Toyoo · June 27, 2024, 8:19am

No longer true. @littleskunk was testing RS codes with 16 pieces per segment, and it seems (almost?) all the recent test data is like that.

snorkel · June 27, 2024, 7:09pm

So that will give 1.18GB RAM/TB of storage;
28GB for 23TB node.

lookitsbenfb · June 29, 2024, 10:15pm

I’ve been running a 18tb on windows computer with 16gb of ram for 3 years without any issues?

Given that I’ve now been learning that windows set up is so much worse than Linux, how can it be that I’ve been doing just fine with what, based on this thread, is way less RAM than I should be using!?

Surely this makes scaling incredibly expensive?

Toyoo · June 29, 2024, 11:06pm

I don’t know your setup, so I can’t reason about it, sorry. And even if I did, given you use Windows, I wouldn’t be able to help much, as I don’t use it myself.

In general though, if you can make sure that metadata fit in RAM (or a SSD-based cache), then it is much easier to ensure a fast file walker. But if a slow file walker was never a problem for you, then that’s great, you don’t need it. By fast I mean ~10 minutes per TB of pieces, which is reasonably achievable exactly if metadata of all pieces are placed on a medium faster than HDD.

snorkel · June 30, 2024, 6:24am

The biggest and visible influence of RAM is on walkers speed, especialy the startup piece scan. For a high RAM system, this scan that we all call The File Walker, can take a few hours, and for low RAM system a few days, for a 20TB data stored node. You can see my test results on Tuning the Filewalker thread, somewhere in the last posts.
I run 2x7TB nodes on a Synology with 1GB RAM. I moved the db-es on a flash drive and reduced the log level. They run just fine, all walkers finish, even the startup one, but… it can take even a week or more when they are full.
But I disabled the lazzy mode and the startup scan on all my nodes. I don’t have to run them on each restart, so not big of a deal now the lack of RAM.
If you also want to do something else on your system, you want it to be responsive. So here again the more RAM helps a lot.

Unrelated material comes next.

Relaxed crystal structures

SnSe (Cmcm), relaxed in HSE06+D3:
{"group": "Cmcm", "cell": {"a": 4.184, "b": 11.437, "c": 4.156}, "sites": [["Sn", "4c", 0, 0.1202, 0.25], ["Se", "4c", 0, 0.3554, 0.25]]}

SnO (Cmcm), relaxed in HSE06+D3:
{"group": "Cmcm", "cell": {"a": 3.451, "b": 11.325, "c": 4.073}, "sites": [["Sn", "4c", 0, 0.8515, 0.25], ["O", "4c", 0, 0.2356, 0.25]]}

ACarneiro · June 30, 2024, 7:49am

Well, technically, we seem to be obsessing about RAM in order to make filewalkers run as quick as possible. But these are not strictly necessary for the node to run just fine (provided no database issues have occurred). Doesn’t matter if it take 2 hours or two days to run.
This may chime in with @lookisbenfb’s experience.

snorkel · June 30, 2024, 11:17am

Well, it seems that you realy need to run filewalkers from time to time, and for the huge nodes that we have today, that will only get bigger, to run them in a few days you need a lot of RAM. Imagine the recent testing will be the usual load. Add on top of that a piecescan of 20TB and you have an HDD on full usage 24/7 with walker finishing in weeks.